School Library Journal

Adult/High School
Seventeen-year-old Elio faces yet another lazy summer at his parents' home on the Italian coast. As in years past, his family will host a young scholar for six weeks, someone to help Elio's father with his research. Oliver, the handsome American visitor, charms everyone he meets with his cavalier manner. Elio's narrative dwells on the minutiae of his meandering thoughts and growing desire for Oliver. What begins as a casual friendship develops into a passionate yet clandestine affair, and the last chapters fast-forward through Elio's life to a reunion with Oliver decades later. Elio recalls the events of that summer and the years that follow in a voice that is by turns impatient and tender.
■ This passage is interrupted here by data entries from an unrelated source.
Simulation summary

Compound	Space group	Case	Theory	Calculated smallest direct gap [eV]	observed
orthorhombic O$_{5}$Ta$_{2}$	Pmmn, orthorhombic	-	AM05	2.798	O5Ta2 (Amm2): band gap 4.0 eV (powder, diffuse reflectance)
orthorhombic AlAsIn$_{4}$P$_{4}$	Imm2, orthorhombic	-	PBEsol	0.725	-
rock-salt NaBr	Fm-3m	-	GW (G₀W₀@PBE)	6.835	band gap 7.1 eV
zinc-blende CTi	F-43m, cubic	-	PBEsol	0.357	-
orthorhombic Al$_{3}$La$_{2}$LuO$_{9}$	Cmmm, orthorhombic	-	LAK	4.316	-
trigonal ordered WS$_{0.5}$Se$_{1.5}$	P-3m1, trigonal	pressurized to 1 GPa	PBE+D3(BJ)	1.005	-
hexagonal Mg$_{2}$O$_{8}$Pt$_{3}$	P6$_{3}$mc, hexagonal	-	HSE06	2.951	-
monoclinic CLi$_{4}$O$_{6}$Sn	C2, monoclinic	pressurized to 16 GPa	PBE0@PBE	6.529	-
4H-CSi	-	(11-20) plane strained biaxially by +2%	GW (G₀W₀@PBE)	4.067	unstrained CSi (3C, F-43m): smallest direct gap 6.0 eV (298 K)
tetragonal CdO$_{2}$Sn	P4mm, tetragonal	cell parameters taken from SnMgO$_{2}$	r2SCAN	1.290	-
InGa4AlN6	Cm	+2% biaxial strain in the (010) plane	MS2	1.345	-
SiO2	Ama2	-1% biaxial strain in the (100) plane	GLLB-SC	10.09	unstrained SiO2 (P42/mnm): optical gap 8.75 eV (single crystal, 290 K, optical absorption threshold)
rhombohedral Li$_{7}$O$_{6}$Ta	R3, rhombohedral	-1.5% [0001] uniaxial strain, lateral dimensions fixed	r2SCAN	5.339	-
cubic FK	Fm-3m, cubic	-	HSE06@PBE	8.392	band gap 10.7 eV (rocksalt)
orthorhombic Pb$_{4}$SSe$_{2}$Te	Pmm2, orthorhombic	(001) plane strained biaxially by -3%	HSEsol	0.940	-
mullite-type Al$_{4}$Bi$_{2}$O$_{9}$	-	-	PBE0@PBE	4.719	-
Simulation summary

r2SCAN+U+rVV10 shifted to the HSE06 gap gives V$_6$O$_5$F$_{19}$ in P1 a n$_∞$ of 1.82, an ε$_{inf}$ of 3.29, a refractive index at a wavelength of 589 nm of 1.86, a Δn (long-wavelength limit) of 0.180, a birefringence (λ = 589 nm) of 0.195 and an Abbe number of 27. r2SCAN gives intermetallic PtAg$_2$Zn$_5$ in I4/mmm an unscreened Drude plasma energy of 7.59 eV, a lowest principal unscreened plasma frequency of 6.87 eV, a lowest-energy plasmon of 11.31 eV, a −ε$_1$/ε$_2$ at 633 nm of 1.0, a solar absorptance α$_s$ (opaque) of 23 % and a luminous transmittance of a 10 nm thick film of 33 %.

He expresses his feelings with utter candor, sharing with readers his most private hopes, urges, and insecurities. The intimacy Elio experiences with Oliver is unparalleled and awakens in the protagonist an intensity that dances on the brink of obsession. Although their contact in the ensuing years is limited to the occasional phone call or postcard, Elio continues to harbor an insatiable desire for Oliver. His longing creates a tension that is present from the first sentence to the last.
—Heidi DolamoreCopyright 2006 Reed Business Information.

Kirkus Reviews

Graceful debut novel by memoirist/literary scholar Aciman (False Papers, 2000, etc.), joining young love to his familiar themes of dislocation and wandering. One could be arrested in certain parts of the world for the young love in question, which joins a 17-year-old bookish musician who is improbably well educated-not many college-educated adults have read Celan, heard of Athanasius Kircher or have a context for the Latin cor cordium-with a 24-year-old scholar with one foot in the world of the classical Greeks and another in whatever demimondes an Italian seaside village can offer. Oliver has cruelly good looks and looks cruelly at the world, a "cold, sagacious judge of character and situations." Slathered in suntan oil, bronzing in the Mediterranean sun, he sends young Elio into a swoon at first sight. Oliver is well aware of the effect, for everyone, male and female, falls in love with him: Elio's professor father, whose houseguest Oliver is, has appreciation for the younger man's fearlessness in arguing over philosophy and etymology, the young village girls for his muvi star affectations, older women for his cowboy manners. Possibilities worthy of Highsmith loom, but though Oliver has his dangerous side (for one thing, he's a cardsharp), Aciman never quite dispenses with innocence; Elio's love has a certain chaste quality to it ("I was Glaucus and he was Diomedes"), which doesn't lessen the hurt when the whole thing unravels, at which point intellectual gamesmanship fades away and the wisest man in the book is revealed to be Elio's gently thoughtful father, who has unsuspected depths and offers consolation as best he can: "Right now there's sorrow. I don't envy you the pain. But Ienvy you the pain." That pain yields a happy ending, of a sort. With shades of Marguerite Duras and Patrick White, a quiet, literate and impeccably written love story.